Advanced row condensing for Satellites
When it comes to record condensing, DISTINCT just doesn’t cut it. I’ve been meaning to post about this for ages as the earliest templates (as also posted on this site) were not flexible enough to work in all cases (which is what we strive for).
Record condensing is making sure that the data delta (differential) you process is a true delta for the specific scope. It’s about making sure no redundant records are processed into historised tables. If you have a source table that is logically split towards various target Data Warehouse entities (Hubs, Links and Satellites for instance) the change that originated the new (change / delta) transaction in the original table is not necessarily a change for a specific target. This is simply because CDC mechanisms typically consider the entire row in a source. Consider the following example:
The example shows that across the key (Customer Code) and date you can’t use a SELECT DISTINCT to minimize the recordset. It may look like you can, but what would happen when the name in this examples changes back to it’s original value? These changes would be lost.
- C17532 for 2016-07-01 was ‘Adam’
- C17532 for 2016-07-03 was changed to ‘Scott’
- C17532 for 2016-07-05 was changed back to ‘Adam’
This ‘A-B-A’ mechanism is something which requires additional logic to evaluate changes between rows in the order of the date/time. To add to the complexity: when evaluating rows you also need to look after the logical deletes as this is not a change in one of the attributes themselves, but in process attributes (e.g. the CDC attribute, logical delete indicator or equivalent). This is further explained in the SQL example a bit further down in this post.

— Activity —
List every date that the text on row condensing for Satellites gives for C17532, together with the name stated for each date.

— Listed entries —

# Neural-network predictions for possibly hypothetical materials

Ti$_2$AlC/Ge(110) metal-semiconductor junction
functional: ML-r2SCAN with HSE06 band edges
remark: this method failed a lab check
p-type Schottky barrier height: 0.20 eV

Ta$_2$Se/Si(110) metal-semiconductor junction
functional: ML-r2SCAN with HSE06 band edges
remark: this method failed a lab check
p-type Schottky barrier height: 0.72 eV

AuCu/diamond(110) metal-semiconductor junction
functional: ML-r2SCAN with HSE06 band edges
remark: this method failed a lab check
p-type Schottky barrier height: 1.34 eV

IrGe/diamond(100) metal-semiconductor junction
functional: ML-r2SCAN with HSE06 band edges
remark: this method failed a lab check
p-type Schottky barrier height: 0.71 eV

TiC on 4H-SiC(0001)
functional: ML-r2SCAN with HSE06 band edges
remark: this method failed a lab check
p-type Schottky barrier height: 1.92 eV

Ni$_4$B$_3$/InP(110) metal-semiconductor junction
functional: ML-r2SCAN with HSE06 band edges
remark: this method failed a lab check
p-type Schottky barrier height: 1.05 eV

HfB$_2$/AlN(000$\bar{1}$) metal-semiconductor junction
functional: ML-r2SCAN with HSE06 band edges
remark: this method failed a lab check
p-type Schottky barrier height: 4.29 eV

NbSn$_2$/4H-SiC(000$\bar{1}$) metal-semiconductor junction
functional: ML-r2SCAN with HSE06 band edges
remark: this method failed a lab check
p-type Schottky barrier height: 1.18 eV

WRh$_3$/3C-SiC(110) metal-semiconductor junction
functional: ML-r2SCAN with HSE06 band edges
remark: this method failed a lab check
p-type Schottky barrier height: 1.46 eV

Pt2Sn3 on GaN(000-1)
functional: ML-r2SCAN with HSE06 band edges
remark: this method failed a lab check
p-type Schottky barrier height: 1.49 eV

Nb$_3$Sb/GaN(0001) metal-semiconductor junction
functional: ML-r2SCAN with HSE06 band edges
remark: this method failed a lab check
p-type Schottky barrier height: 2.54 eV

MoN/diamond(111) metal-semiconductor junction
functional: ML-r2SCAN with HSE06 band edges
remark: this method failed a lab check
p-type Schottky barrier height: 1.20 eV

TaS$_2$/SiGe(100) metal-semiconductor junction
functional: ML-r2SCAN with HSE06 band edges
remark: this method failed a lab check
p-type Schottky barrier height: 0.58 eV

LaZn on Ge(111)
functional: ML-r2SCAN with HSE06 band edges
remark: this method failed a lab check
p-type Schottky barrier height: 0.20 eV

PtAl2 on BeTe(001)
functional: ML-r2SCAN with HSE06 band edges
remark: this method failed a lab check
p-type Schottky barrier height: 0.62 eV

Gd$_3$Si$_5$/3C-SiC(110) metal-semiconductor junction
functional: ML-r2SCAN with HSE06 band edges
remark: this method failed a lab check; 4f levels left out
p-type Schottky barrier height: 1.62 eV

— Answer box —
- 2016-07-01: Adam
- 2016-07-03: Scott
- 2016-07-05: Adam